● **TRY IT**:
Use the article on the asymmetric meta-lens to answer these questions.
1. How do most optical devices treat light, according to the article?
2. What does each integrated-resonant unit look like?
3. From which side does light arrive in the forward case, and from which in the backward case?

Clear Sky Science · en
Intensity-asymmetric wavefront shaping in nonlocal meta-lens
Shaping Light Differently in Each Direction
Most optical devices treat light the same no matter which way it travels, but many emerging technologies would benefit if light going forward behaved differently from light going backward. This paper reports a new ultra-thin lens that can bend and refocus light in an intentionally unbalanced way, doing so more efficiently in one direction than the other while remaining completely passive and compact. Such control could help make future systems for ranging, sensing, and optical computing smaller, faster, and more energy-efficient.
A Flat Lens That Prefers One Way
The heart of the work is a “meta-lens,” a flat optical element made from an orderly array of tiny silicon structures sitting on a glass (silica) chip. Each unit, called an integrated-resonant unit, looks like a crescent carved from a microscopic cylinder. When near‑infrared light shines through this patterned surface, the meta-lens focuses the light—similar to a curved glass lens—but with a twist: the strength of the focused beam strongly depends on whether the light arrives from the air side (forward) or from the glass side (backward).

● **DATA SECTION**:
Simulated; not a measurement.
{"step": "CH2N* → HCN* + H*", "face": "RuAl(100)", "about": "Part of a network of reactions for the thermal atomic layer deposition of RuAl on itself. The slab was cut from the crystal at rev-vdW-DF2's lattice (a = 2.993 Å), and is 8.8 Å thick, with its lowest 57% of atoms held and Al outermost. In rev-vdW-DF2 it had the lowest surface energy of 8 endings of 5 low-index faces that aren't polar, each in its smallest cell, at chemical potentials midway between those of the film's equilibria with its two neighbouring solids. In rev-vdW-DF2's tests of this slab with Cl, CO and an adatom, a finer k-mesh than the energies' moved an energy of adsorption by up to 0.02 eV (0.9%), a wider cell (where the site was the same) by 0.02 eV (0.9%), and more held layers by 0.02 eV (1.2%), where the percentages are of those energies' mean size.", "method": "Plane-wave PAW DFT in our DFT code. rev-vdW-DF2 made the structures and vibrations, from starts that learned potentials proposed, and r²SCAN+rVV10, optB88-vdW and RPBE are single points on those structures. optB88-vdW is close kin to rev-vdW-DF2, so their agreement shows little, and RPBE has no dispersion, so it binds large fragments too weakly. A star marks what is adsorbed. Each fragment is alone in its cell on a clean face, where a film that grows is crowded and rough. Energies are electronic, with no zero-point energy unless they say so. The slab is Al48Ru36, with its lowest 48 atoms held, in a cell of 1.07 nm² by 25 Å, with a dipole correction. Its k-mesh is 2×2 shifted for structures and 3×3 for energies, which are extrapolated from a Gaussian smearing of 0.2 eV. Each energy had a search for lower electronic states. rev-vdW-DF2's also tested for a magnet, and the other methods have spin only where it found one. Reactants and products are each at their lowest found, and apart, from runs that aren't among those timed here. Atoms count as bonded within 1.22 times the sum of their covalent radii plus 0.1 Å, and hollows of different stacking aren't told apart.", "search": "The learned potential PET-MAD began 18 scans and 40 guesses with the bonds half made, and refined the lowest, which it also tried at 24 other places. Another learned potential climbed from 32 copies of the lowest tops. DFT tried 2 of the lowest paths, and a lower one may exist. Moves between sites and conformers are taken to be faster than the step. One calculator jumped between all these structures, which is the likely cause of any warning on its trajectory's energy.", "known_errors": ["Against 15 barriers of small molecules on Ru, Rh, Ir and NiAl, derived from measurements (three are those of functionals that match molecular beams, one of them RPBE), the mean absolute error was 0.41 eV (46% of the mean size) in rev-vdW-DF2, 0.50 (55%) in r²SCAN+rVV10, 0.35 (39%) in optB88-vdW and 0.16 (18%) in RPBE. On average rev-vdW-DF2 put the 7 from the gas 0.56 eV (77%) too low, the 5 splittings on the surface 0.29 eV (31%) too low and the 3 recombinations 0.28 eV (22%) too high. In rev-vdW-DF2, 29 differences between them of over 0.2 eV (0.87 on average) were 58% off, and 86% had the right sign. So rev-vdW-DF2 missed our pass mark (0.2 eV and 25%, with differences under 50% off and 85% right in sign). RPBE met it. Trends between faces are barely tested. No measured case had a halogen, a precursor or a large ligand, or was on Mo or a silicide.", "A random 162 steps were searched again on PET-MAD alone, about three times as hard and from another seed. In rev-vdW-DF2 its top was over 0.1 eV lower (about 14% of a typical barrier) in 24, and that much higher in 11. Only 10 of the lower ones were converged saddles that lead to the products, and those were at most 0.5 eV lower.", "As a test of the program alone, VASP made r²SCAN+rVV10 single points on the same structures for 83 steps of smaller fragments without spin. Its barriers differed from our DFT code's by a mean 0.003 eV (0.5% of their mean size), and by at most 0.01."], "outcome": "The top is a saddle that was converged on DFT's forces, with a negative curvature along its mode. DFT relaxations from its two sides gave the structures before and after it.", "top_above_the_reactants_eV": {"rev-vdW-DF2": 1.71, "r²SCAN+rVV10": 1.78, "optB88-vdW": 1.83, "RPBE": 2.04, "range": "0.33 eV, 18% of their mean size (0.12 eV without RPBE)"}, "reaction_energy_eV": {"rev-vdW-DF2": 0.33, "r²SCAN+rVV10": 0.33, "optB88-vdW": 0.36, "RPBE": 0.64, "range": "0.31 eV, 75% of their mean size (0.03 eV without RPBE)", "signs": "agree"}, "rates": {"about": "By transition-state theory, at kT/h over the highest in free energy of the top and the two sides, with no tunnelling, diffusion or count of equivalent paths. Where two fragments meet, a constant is per site, and is to be multiplied by both coverages. The adsorbate's atoms vibrate harmonically on a rigid slab, with imaginary modes and those under 50 cm⁻¹ raised to that, which understates the entropy of what is loosely bound.", "°C": [200, 300, 400], "forward": {"rev-vdW-DF2_zero_point_change_to_the_top_eV": -0.2, "rev-vdW-DF2_prefactor_over_the_top_at_300_°C_per_s": "2.8e+12", "log10_rate_constant_per_s": {"rev-vdW-DF2": [-3.7, -0.8, 1.2], "r²SCAN+rVV10": [-4.4, -1.4, 0.7], "optB88-vdW": [-4.9, -1.8, 0.3], "RPBE": [-7.2, -3.7, -1.2], "range": [3.5, 2.9, 2.4], "range_without_RPBE": [1.2, 1.0, 0.9]}}, "backward": {"rev-vdW-DF2_zero_point_change_to_the_top_eV": -0.07, "rev-vdW-DF2_prefactor_over_the_top_at_300_°C_per_s": "2.2e+13", "log10_rate_constant_per_s": {"rev-vdW-DF2": [-0.7, 1.8, 3.6], "r²SCAN+rVV10": [-1.4, 1.2, 3.1], "optB88-vdW": [-1.7, 1.0, 2.9], "RPBE": [-0.9, 1.7, 3.5], "range": [1.0, 0.8, 0.7], "range_without_RPBE": [1.0, 0.8, 0.7]}}}, "in_rev-vdW-DF2": {"apart": {"CH2N*": "N to 2 Al", "HCN*": "C to 2 Al and 1 Ru; H to 1 Al; N to 2 Al and 1 Ru", "H*": "H to 1 Al"}, "along_the_path": {"before": {"eV_against_the_top_on_the_structures_mesh": -1.56, "parting_C1–H3_Å": 1.13, "bonded": "C to 1 Al; N to 2 Al and 1 Ru"}, "top": {"eV_against_the_top_on_the_structures_mesh": 0.0, "parting_C1–H3_Å": 1.55, "bonded": "C to 2 Al; H to 2 Al; N to 2 Al and 1 Ru"}, "after": {"eV_against_the_top_on_the_structures_mesh": -0.89, "parting_C1–H3_Å": 2.63, "bonded": "C to 2 Al; H to 1 Ru; N to 2 Al and 1 Ru"}}, "at_the_top": {"bonds_to_the_slab_Å": {"C1–Al(s)": [2.13, 2.13], "H3–Al(s)": [1.82, 1.82], "N4–Al(s)": [1.93, 1.93], "N4–Ru(s)": [2.35]}, "own_bonds_Å": {"C1–H2": 1.1, "C1–N4": 1.47}, "bader_charge_e": -2.52, "bader_charges_e": {"C1": -0.69, "H2": 0.01, "H3": -0.21, "N4": -1.63}, "work_function_eV": {"clean": 3.36, "with_it": 3.65}, "d_band_centre_of_the_bonded_atoms_when_clean_eV": -1.24, "largest_move_of_a_slab_atom_Å": 0.16, "wavenumbers_cm-1": "1349i 147 279 378 461 465 645 877 1017 1116 1205 2933", "structure_Å": "C1 0.00 0.00 1.46; H2 0.10 -0.07 2.56; H3 1.11 -0.74 0.67; N4 -1.14 0.76 0.91; Al(s) 1.33 0.99 0.13; Al(s) -0.40 -1.61 0.13; Ru(s) -0.75 0.50 -1.39; Al(s) -1.17 2.51 0.09; Al(s) -2.76 0.11 0.09"}}, "run_times": ["a search for a fragment's poses with the learned potential PET-MAD (88 atoms): 190 s on 16 vCPUs (AMD EPYC).", "a search for a step's saddles with the learned potential PET-MAD (88 atoms): 1,397 s on 16 vCPUs (AMD EPYC).", "rev-vdW-DF2 search for a saddle and its ends in our DFT code, with the learned potential PET-MAD choosing the steps (88 atoms): 2,592 s on 16 vCPUs (AMD EPYC).", "rev-vdW-DF2 relaxation of a slab in our DFT code (84 atoms): 28 s on 16 vCPUs (AMD EPYC).", "rev-vdW-DF2 single point on a slab in our DFT code, with a search for lower electronic states, 3 runs (84 to 88 atoms): 19 to 298 s each on 16 vCPUs (AMD EPYC).", "r²SCAN+rVV10 single point on a slab in our DFT code, with a search for lower electronic states, 2 runs (84 to 88 atoms): 89 to 158 s each on 16 vCPUs (AMD EPYC).", "optB88-vdW single point on a slab in our DFT code, with a search for lower electronic states, 2 runs (84 to 88 atoms): 42 to 62 s each on 16 vCPUs (AMD EPYC, Intel Xeon).", "RPBE single point on a slab in our DFT code, with a search for lower electronic states, 2 runs (84 to 88 atoms): 21 to 48 s each on 16 vCPUs (AMD EPYC).", "searches for saddles and their ends with a learned potential, and not DFT (88 atoms): 21 s on one shared H100.", "rev-vdW-DF2 force constants of an adsorbate by finite differences in our DFT code (88 atoms): 340 s on 16 vCPUs (AMD EPYC)."]}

● **TASK SOLUTION**:
1. They treat it the same no matter which way it travels.
2. It looks like a crescent carved from a microscopic cylinder.
3. Forward light arrives from the air side, and backward light arrives from the glass side.